__Activity__
Please answer these from the email thread on xDEV "spread".
(a) On which systems does Magnus say Stable32 seems to run nicely?
(b) Who does Michael say wrote a few papers about dynamic Allan variance?
(c) About how many days of data does the pink line represent?

*** Extract to read Section Begins ***

[time-nuts] xDEV "spread" on parts of data

Magnus Danielson magnus at rubidium.se
Wed Sep 16 14:13:36 UTC 2020


Hi,

DAVAR is very good to find variations over time, often indicate any
number of time-events.

Stable32 seems to run nicely for me directly in Windows, or virtually on
Linux and MacOS, but there is sure things to be done.

I'll try to reach out to you offline.

Cheers,
Magnus

On 2020-09-16 14:48, Ole Petter Ronningen wrote:
> Hi, Michael
>
> Thanks for the pointer, found a good paper on it - I struggle to get
> Stable32 running reliably, so I haven't tried DAVAR on this dataset, but
> that seems to be the way to go! I guess I need to keep trying to help
> Stable32 find happiness...
>
> Br,
> Ole
>
> On Wed, Sep 16, 2020 at 2:12 PM Michael Wouters <michaeljwouters at gmail.com>
> wrote:
>
>> Hello Ole
>>
>> Have you looked at dynamic Allan variance ? Patrizia Tavella wrote a few
>> papers about this.
>>
>> Cheers
>> Michael
>>
>> On Wed, 16 Sep 2020 at 7:28 pm, Ole Petter Ronningen <
>> opronningen at gmail.com>
>> wrote:
>>
>>> Hi, All
>>>
>>>
>>>
>>> I am currently working on some lather long time-series, and I find
>> myself a
>>> little unsure of how to present the data. I've attached a TDEV plot below
>>>
>>> (that I hope makes it through) for illustration purposes, but the same
>>>
>>> dilemma holds for ADEV/MDEV etc. It concerns how instability is averaged
>>>
>>> out on long data series.
>>>
>>>
>>>
>>> The pink line below is the TDEV of the whole series and represents about
>> 14
>>> days of data. The blue lines are generated by using the "trace history"
>>>
>>> facility in TimeLab, each line representing roughly 12-hour "chunks" of
>> the
>>> same data.
>>>
>>>
>>>
>>> It can be seen that some of the blue plots are "worse" than the pink
>> plot -
>>> not only at the tail end, where it might be expected but also at short
>> tau.

*** Extract to read Section Ends ***
*** Provided data Section Begins ***

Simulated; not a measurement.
{"material": "amorphous SiO₂/largely crystalline HfO₂ with an oxide layer of Bi", "family": "dipole layers between amorphous silica and largely crystalline hafnia", "design": {"dopant": "Bi", "codopant": null, "share": 50}, "added_cations_1e14_per_cm2": {"Bi": 7.26}, "method": "Learned potentials made this structure. NEP89 quenched the two films, and PET-MAD relaxed them, and then, with every mass set to 25 u, melted the middle of the stack at 5000 K, held it at 3200 K for 4.5 ps, cooled it to 1400 K in 9 ps and then to 100 K, and relaxed it. r²SCAN at 500 eV (PAW, Γ point, dipole correction) then relaxed it for up to 12 steps, towards 0.12 eV/Å. Atoms tagged 0 stayed where the potentials put them, and those tagged 2 moved as one body. The undoped stacks' and crystalline oxides' values were calculated beforehand in the DFT code, with the same PAW files. A threshold shift is the vacuum step of a blank, which is the same stack with a layer of HfO₂, less this stack's.", "check_against_measurements": "This method missed its check: for six elements, differences between mean shifts were 0.32 V off, where 0.25 was allowed and predicting no change gives 0.44. That supports a large change's direction, and not its size. The other quantities are unchecked. No measured shift was compared for Bi.", "limits": "There is no silicon channel, gate metal or fixed charge, and the layer was put at the interface by hand. The potentials have no explicit long-range electrostatics. PET-MAD's energies favour large dipoles more than r²SCAN's do, so it probably exaggerates differences between layers. The slab's free faces can set its gap. The melt's height is fixed by an assumed volume for each oxide, which the added thickness mostly repeats.", "note": "This is one small glass. Its step scatters from glass to glass by 0.6 to 1.2 V, depending on the layer, so only the mean of many is a prediction. A state's shares are as the DFT code divides it among the atoms, and another division would give other shares.", "zero_of_the_shifts": "The blank only adds HfO₂ to HfO₂, which should shift nothing, yet its vacuum step lies 0.26 ± 0.05 V from that of the stack with no layer, for an unknown cause. So the zero of these shifts is unsure by about that much, and those from the blank were mostly more negative than the measured ones.", "threshold_shift_of_all_cells_V": {"mean": -0.673, "standard_error": 0.064, "cells": 128, "mean_from_the_stack_with_no_layer": -0.408}, "r2SCAN": {"vacuum_step_hafnia_less_silica_eV": -1.411, "slab_gap_eV": 3.678, "highest_filled_state_shares": {"Si": 0.0, "O": 0.94, "Hf": 0.05, "Bi": 0.01}, "lowest_empty_state_shares": {"Si": 0.01, "O": 0.48, "Hf": 0.05, "Bi": 0.46}, "threshold_shift_V": -0.43, "largest_force_left_eV_per_angstrom": 0.048, "dopants": {"Bi": {"effective_coordination_number": 3.48, "oxygen_bond_angstrom": 2.176, "share_of_its_oxygens_on_Si": 0.52, "share_of_its_oxygens_on_Hf": 0.59}}, "Si_O_Si_bridges": 40, "oxygens_on_one_Si": 16, "O_O_bonds": 0}, "structure_from_the_learned_potentials": {"cell_angstrom": [10.5, 10.5, 30.0], "elements": "Si O O O O Si Si O O O Si O Si O O Si Si O Si Si O O O O O O O Si O O Si O O O O O O O Si O Si Si O O Si O Si O O O O Si O O O O Si O O O Si O O Si O O Si O O Si Si Si O O O O Hf O O Hf Hf O O O O O Hf O O O O O Hf O O O Hf O O O O O O Hf O O Hf Hf Hf O O O O O Hf O O Hf Hf Hf O O Hf O O Hf O O O O Hf Hf O O Hf O Hf O Hf Hf O Hf Hf O Bi O O O Bi Bi O O O Bi Bi Bi O O Bi Bi O O O O", "tags": "11111010010010001101010101001101001111001001101010010010000111100101101111211121121112111212112221221111212212122111111222222121212211222212222211111111111111111111", "positions_angstrom": [[6.54, 4.827, 11.294], [9.703, 7.716, 16.751], [4.125, 7.678, 12.081], [10.08, 10.325, 12.005], [7.517, 4.956, 12.62], [1.683, 9.349, 6.071], [9.088, 7.128, 9.694], [3.358, 4.165, 8.667], [4.925, 0.256, 5.829], [9.089, 8.74, 10.188], [9.61, 0.079, 6.255], [5.833, 0.377, 8.295], [4.906, 2.333, 11.065], [0.012, 7.313, 8.947], [5.95, 8.423, 5.499], [5.747, 9.278, 8.565], [7.706, 2.462, 10.067], [2.063, 5.004, 13.145], [7.364, 8.308, 6.343], [4.859, 2.036, 14.027], [2.105, 6.207, 7.914], [1.621, 2.723, 11.86], [8.967, 1.576, 6.077], [9.688, 1.62, 13.669], [4.511, 8.769, 7.62], [5.456, 8.701, 10.044], [7.072, 8.589, 7.927], [4.584, 9.181, 6.026], [8.758, 1.909, 11.151], [2.691, 9.192, 14.265], [1.116, 0.447, 8.376], [4.108, 0.826, 14.869], [8.209, 4.13, 6.768], [3.106, 8.949, 5.348], [9.591, 6.325, 13.733], [10.18, 4.382, 12.062], [6.273, 1.79, 10.397], [7.516, 0.207, 12.768], [8.014, 2.541, 7.0], [8.266, 6.064, 8.668], [0.042, 9.334, 10.783], [0.682, 6.831, 7.543], [0.907, 7.991, 6.464], [0.995, 8.216, 11.418], [8.14, 8.011, 16.22], [1.533, 2.036, 8.361], [8.909, 0.902, 12.416], [8.243, 2.182, 8.571], [1.705, 5.076, 10.48], [2.145, 10.183, 7.383], [6.48, 2.259, 6.592], [4.068, 9.67, 14.947], [10.131, 0.107, 7.813], [10.202, 5.732, 6.887], [6.338, 2.343, 14.566], [7.892, 6.78, 6.174], [8.597, 5.654, 7.118], [3.987, 2.076, 7.401], [8.492, 9.428, 5.936], [8.975, 6.434, 11.129], [1.304, 4.311, 11.899], [3.799, 6.546, 9.72], [7.467, 4.061, 10.206], [5.31, 1.259, 7.033], [0.48, 10.253, 5.377], [3.688, 2.046, 10.029], [3.064, 2.584, 8.599], [0.999, 10.295, 9.849], [6.109, 6.329, 10.892], [2.675, 5.5, 9.234], [4.818, 7.313, 10.691], [9.091, 5.502, 12.45], [3.945, 3.325, 14.308], [1.538, 3.248, 19.764], [1.83, 9.313, 22.838], [8.254, 8.944, 14.908], [7.15, 9.457, 19.101], [7.182, 3.483, 17.289], [8.829, 9.313, 22.837], [1.952, 1.366, 20.369], [2.152, 6.912, 20.5], [3.58, 8.987, 24.651], [3.766, 7.862, 21.011], [3.117, 3.732, 17.105], [2.059, 0.54, 18.539], [1.826, 1.341, 22.637], [2.625, 4.492, 15.249], [9.057, 8.53, 19.65], [3.487, 5.218, 20.984], [5.329, 4.062, 22.837], [6.862, 2.526, 20.358], [8.83, 4.065, 22.84], [5.162, 6.545, 20.459], [10.24, 4.277, 17.119], [3.579, 1.294, 24.591], [0.078, 6.546, 24.601], [3.581, 10.426, 23.12], [3.87, 6.056, 15.695], [7.08, 6.545, 24.596], [1.83, 4.065, 22.835], [0.108, 0.555, 20.81], [7.087, 0.057, 20.999], [9.217, 3.117, 19.672], [5.298, 1.241, 20.554], [0.082, 3.735, 24.65], [5.437, 0.104, 18.878], [5.329, 7.841, 24.227], [0.078, 10.428, 23.121], [7.266, 4.104, 19.169], [7.078, 3.735, 24.652], [0.015, 5.758, 20.885], [0.078, 8.989, 24.65], [8.827, 1.341, 22.64], [1.71, 5.655, 18.789], [3.38, 4.338, 18.969], [5.404, 4.79, 19.147], [1.089, 2.892, 15.047], [8.72, 1.392, 20.484], [8.63, 6.784, 20.544], [8.829, 7.841, 24.227], [8.83, 6.592, 22.643], [3.581, 6.545, 24.599], [5.329, 2.59, 24.226], [5.327, 1.34, 22.64], [0.079, 1.295, 24.593], [0.068, 4.537, 19.12], [7.078, 8.986, 24.651], [6.73, 7.782, 20.157], [5.327, 6.588, 22.643], [1.254, 6.004, 15.643], [8.829, 2.59, 24.226], [1.828, 7.842, 24.231], [3.886, 6.666, 18.772], [7.109, 5.403, 21.013], [0.08, 5.18, 23.128], [5.33, 9.312, 22.835], [3.58, 5.179, 23.125], [7.08, 1.294, 24.598], [9.787, 5.824, 15.7], [7.08, 5.177, 23.125], [1.828, 6.592, 22.646], [1.83, 2.59, 24.223], [7.081, 10.428, 23.124], [3.579, 3.736, 24.651], [2.827, 7.303, 17.006], [8.712, 4.1, 15.006], [3.955, 2.402, 19.589], [7.753, 6.467, 15.881], [7.084, 8.729, 13.222], [0.005, 9.403, 18.347], [3.903, 9.441, 16.576], [5.192, 3.916, 11.462], [7.206, 8.695, 17.317], [9.628, 2.51, 15.967], [2.203, 7.471, 13.004], [1.36, 1.441, 13.452], [5.429, 9.075, 14.393], [3.544, 0.302, 21.066], [6.576, 4.33, 15.452], [3.877, 0.98, 17.522], [8.709, 5.609, 18.938], [8.547, 0.422, 18.77], [4.648, 1.568, 12.468], [1.287, 8.347, 19.523]]}, "structure_after_r2SCAN": {"cell_angstrom": [10.5, 10.5, 30.0], "elements": "Si O O O O Si Si O O O Si O Si O O Si Si O Si Si O O O O O O O Si O O Si O O O O O O O Si O Si Si O O Si O Si O O O O Si O O O O Si O O O Si O O Si O O Si O O Si Si Si O O O O Hf O O Hf Hf O O O O O Hf O O O O O Hf O O O Hf O O O O O O Hf O O Hf Hf Hf O O O O O Hf O O Hf Hf Hf O O Hf O O Hf O O O O Hf Hf O O Hf O Hf O Hf Hf O Hf Hf O Bi O O O Bi Bi O O O Bi Bi Bi O O Bi Bi O O O O", "tags": "11111010010010001101010101001101001111001001101010010010000111100101101111211121121112111212112221221111212212122111111222222121212211222212222211111111111111111111", "positions_angstrom": [[6.501, 4.853, 11.244], [9.474, 7.827, 16.746], [4.119, 7.725, 12.083], [10.043, 10.373, 11.985], [7.46, 4.975, 12.575], [1.683, 9.349, 6.071], [9.077, 7.156, 9.674], [3.358, 4.165, 8.667], [4.925, 0.256, 5.829], [9.081, 8.775, 10.151], [9.61, 0.079, 6.255], [5.833, 0.377, 8.295], [4.874, 2.364, 11.056], [0.012, 7.313, 8.947], [5.95, 8.423, 5.499], [5.747, 9.278, 8.565], [7.675, 2.488, 10.049], [1.988, 5.079, 13.094], [7.364, 8.308, 6.343], [4.776, 2.156, 14.012], [2.105, 6.207, 7.914], [1.565, 2.784, 11.822], [8.967, 1.576, 6.077], [9.584, 1.657, 13.647], [4.511, 8.769, 7.62], [5.44, 8.722, 10.045], [7.072, 8.589, 7.927], [4.584, 9.181, 6.026], [8.739, 1.963, 11.131], [2.607, 9.442, 14.054], [1.116, 0.447, 8.376], [4.024, 0.975, 14.877], [8.209, 4.13, 6.768], [3.106, 8.949, 5.348], [9.458, 6.414, 13.707], [10.118, 4.444, 12.062], [6.247, 1.812, 10.406], [7.436, 0.237, 12.659], [8.014, 2.541, 7.0], [8.266, 6.064, 8.668], [0.018, 9.364, 10.779], [0.682, 6.831, 7.543], [0.907, 7.991, 6.464], [0.949, 8.239, 11.436], [7.934, 8.142, 16.157], [1.533, 2.036, 8.361], [8.844, 0.929, 12.376], [8.243, 2.182, 8.571], [1.647, 5.099, 10.435], [2.145, 10.183, 7.383], [6.48, 2.259, 6.592], [3.935, 9.822, 14.89], [10.131, 0.107, 7.813], [10.202, 5.732, 6.887], [6.277, 2.455, 14.484], [7.892, 6.78, 6.174], [8.597, 5.654, 7.118], [3.987, 2.076, 7.401], [8.492, 9.428, 5.936], [8.916, 6.487, 11.111], [1.232, 4.367, 11.856], [3.771, 6.561, 9.74], [7.415, 4.085, 10.153], [5.31, 1.259, 7.033], [0.48, 10.253, 5.377], [3.668, 2.04, 10.025], [3.064, 2.584, 8.599], [1.005, 10.297, 9.85], [6.081, 6.36, 10.868], [2.675, 5.5, 9.234], [4.794, 7.343, 10.688], [9.017, 5.559, 12.429], [3.884, 3.458, 14.334], [1.17, 3.417, 19.716], [1.42, 9.522, 22.758], [8.135, 9.088, 14.864], [6.77, 9.635, 18.988], [6.819, 3.719, 17.21], [8.418, 9.522, 22.757], [1.552, 1.53, 20.294], [1.752, 7.1, 20.438], [3.17, 9.196, 24.571], [3.381, 8.049, 20.877], [2.846, 3.914, 17.045], [1.631, 0.709, 18.451], [1.416, 1.549, 22.557], [2.471, 4.638, 15.173], [8.67, 8.736, 19.604], [3.088, 5.418, 20.913], [4.919, 4.27, 22.757], [6.463, 2.691, 20.254], [8.42, 4.274, 22.76], [4.784, 6.721, 20.374], [9.97, 4.39, 17.093], [3.169, 1.503, 24.511], [-0.332, 6.755, 24.521], [3.171, 10.635, 23.04], [3.625, 6.271, 15.564], [6.669, 6.754, 24.516], [1.42, 4.274, 22.755], [-0.292, 0.734, 20.736], [6.682, 0.226, 20.908], [8.828, 3.31, 19.639], [4.91, 1.406, 20.469], [-0.328, 3.944, 24.57], [5.05, 0.271, 18.775], [4.919, 8.05, 24.147], [-0.332, 10.637, 23.041], [6.898, 4.287, 19.086], [6.668, 3.944, 24.572], [-0.384, 5.948, 20.825], [-0.332, 9.198, 24.57], [8.417, 1.55, 22.56], [1.343, 5.834, 18.75], [3.012, 4.511, 18.913], [5.024, 4.93, 19.136], [0.958, 2.987, 14.997], [8.313, 1.573, 20.404], [8.235, 6.968, 20.457], [8.418, 8.05, 24.147], [8.42, 6.801, 22.563], [3.17, 6.754, 24.519], [4.918, 2.798, 24.146], [4.917, 1.549, 22.56], [-0.331, 1.504, 24.513], [-0.299, 4.706, 19.086], [6.667, 9.195, 24.571], [6.339, 7.959, 20.03], [4.917, 6.797, 22.563], [1.036, 6.075, 15.612], [8.419, 2.799, 24.146], [1.418, 8.051, 24.15], [3.555, 6.79, 18.642], [6.723, 5.601, 20.936], [-0.33, 5.389, 23.048], [4.92, 9.52, 22.755], [3.17, 5.388, 23.045], [6.67, 1.503, 24.517], [9.573, 5.934, 15.679], [6.67, 5.386, 23.045], [1.418, 6.801, 22.566], [1.419, 2.799, 24.143], [6.67, 10.637, 23.043], [3.169, 3.945, 24.57], [2.531, 7.465, 16.91], [8.55, 4.209, 14.948], [3.565, 2.541, 19.476], [7.54, 6.619, 15.761], [6.941, 8.8, 13.202], [-0.384, 9.572, 18.276], [3.615, 9.569, 16.489], [5.148, 3.953, 11.423], [6.972, 8.83, 17.229], [9.487, 2.611, 15.865], [2.195, 7.573, 13.004], [1.267, 1.506, 13.411], [5.315, 9.199, 14.415], [3.144, 0.486, 20.984], [6.391, 4.476, 15.298], [3.477, 1.141, 17.459], [8.347, 5.796, 18.855], [8.154, 0.614, 18.688], [4.557, 1.647, 12.471], [0.898, 8.533, 19.451]]}, "run_times": ["melt and quench of 2 cells with the learned potential PET-MAD, 64 runs (164 atoms): 2,056 to 6,137 s each on 4 vCPUs (AMD EPYC, Intel Xeon).", "r²SCAN relaxation, 128 runs (164 atoms): 102 to 1,683 s each on 16 vCPUs (AMD EPYC, Intel Xeon).", "HSE06 single point, 4 runs (164 atoms): 392 to 1,036 s each on 16 vCPUs (AMD EPYC, Intel Xeon)."]}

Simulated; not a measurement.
{"formula": "HgCd3Se4", "space_group": "P-43m", "property": "point defect", "of": {"defect": "Se vacancy"}, "method": {"name": "HSE06 supercell at one k-point, with the atoms held where r²SCAN+rVV10 left them after a search in PBEsol, and corrected for its size", "program": "VASP 6.6.1, with our DFT code for the band gap and the permittivities, and pydefect 0.10.1 for the correction", "known_error": "Seven anion vacancies' levels were 0.5 eV from measured ones on average."}, "notes": ["Charges from +2 to −2 were calculated, in a supercell of 48 atoms whose images lie 10.6 Å apart. There, at one mean-value k-point, away from Γ, VASP relaxed 14 defect structures with PBEsol, and then, with r²SCAN+rVV10, the best at each charge that the defect held. A relaxation stops, often at its first step in the second functional, once it is predicted to gain under 4 meV more in the first or 8 meV in the second, and that gain is counted. One that runs out of steps may have up to 50 meV left. The size correction (after Kumagai and Oba) uses a static permittivity of 13.1.", "Only the nearest neighbours are listed, so longer bonds may be left out.", "The remaining notes are on the crystal's structure and ground state.", "Without spin–orbit coupling, a narrow gap in r²SCAN+rVV10 of a compound of Sb, Te, Hg or Tl can be too wide as well as too narrow.", "With spin–orbit coupling a gap in r²SCAN+rVV10 is usually too narrow, so it needn't be nearer the real one than the gap without."], "structure": {"cell": {"a": 6.112}, "sites": [["Hg", "1a", 0, 0, 0], ["Cd", "3c", 0, 0.5, 0.5], ["Se", "4e", 0.2516, 0.2516, 0.2516]], "relaxed_in": "r²SCAN+rVV10", "starting_structure": "a calculated one from the Alexandria database"}, "values": {"host_band_gap_eV": 1.07, "stable_charges": [2, 0], "further_charges_may_be_stable": true, "transition_levels": [{"charges": "+2/0", "above_valence_band_eV": 1.0, "below_conduction_band_eV": 0.06}]}, "ground_state": {"method": "r²SCAN+rVV10", "program": "our DFT code", "energy_above_hull_meV_per_atom": 9, "magnetic_order": "none"}, "notes_on_the_results": {"notes": ["VASP then ran HSE06 on three of the defect's structures and on the perfect cell, with the atoms held. Those are the states that were stable in r²SCAN or might become so, and the hybrid hasn't tested any other charge. The valence-band top is the perfect cell's highest level, moved by r²SCAN's step from its k-point to the true top, and the gap of 1.1 eV is HSE06's by our DFT code. These values leave out spin–orbit coupling, which narrows the ground state's gap by 0.11 eV.", "As the Fermi level rises through the gap, the defect's charge goes from +2 to 0. (+2/0) lies 1.00 eV above the valence-band top and 0.06 eV below the conduction-band bottom. It takes more than one electron at once, but there the charge +1 lies 0.04 eV higher by a hydrogen-like estimate, so near that a negative U isn't shown. No negative state was found to be stable in the gap.", "Counting from the valence-band top, the study from r²SCAN+rVV10's energies, in the same gap, has (+2/0) at 0.69 eV.", "At a charge of +2, its 3 nearest Cd (at first 2.64 Å away) move about 0.65 Å outwards, and its nearest Hg (at first 2.66 Å away) moves about 0.65 Å outwards. At a charge of 0, one Hg atom nearby moves 1.7 Å towards the site, and then has 3 Cd at 3.06 to 3.43 Å and 3 Se at 3.21 to 3.28 Å."]}, "run_times": {"this_property": ["Our DFT code, r²SCAN single point, 2 runs (8 atoms): 7 s (54 k-points) and 10 s (256 k-points) on 4 vCPUs (AMD EPYC).", "Our DFT code, r²SCAN single point with band energies, 2 runs (8 atoms, 5×5×5 k-mesh): 6 s (bands at 2 k-points) and 14 s (bands at 36 k-points) on 4 vCPUs (AMD EPYC).", "Our DFT code, HSE06 single point (8 atoms, 5×5×5 k-mesh): 26 s on 16 vCPUs (AMD EPYC).", "Our DFT code, r²SCAN single point with band energies (8 atoms, 5×5×5 k-mesh, bands at 4 k-points): 6 s on 4 vCPUs (Intel Xeon 6975P-C).", "Our DFT code, r²SCAN DFPT Γ-point phonons, permittivity and Born charges with their ground state (8 atoms, 256 k-points, further k-points of its own for the field's response): 2.3 min on 4 vCPUs (AMD EPYC 9R45).", "pydefect, finite-size charge corrections, 18 runs: 2 to 4 s each on 4 vCPUs (Intel Xeon), summing to 52 s.", "Its runs, timed or not, include those on the perfect crystal, and the semilocal search for the defect's structures."]}}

*** Provided data Section Ends ***

__Problem solution__
(a) Directly in Windows, or virtually on Linux and MacOS.
(b) Patrizia Tavella.
(c) About 14 days.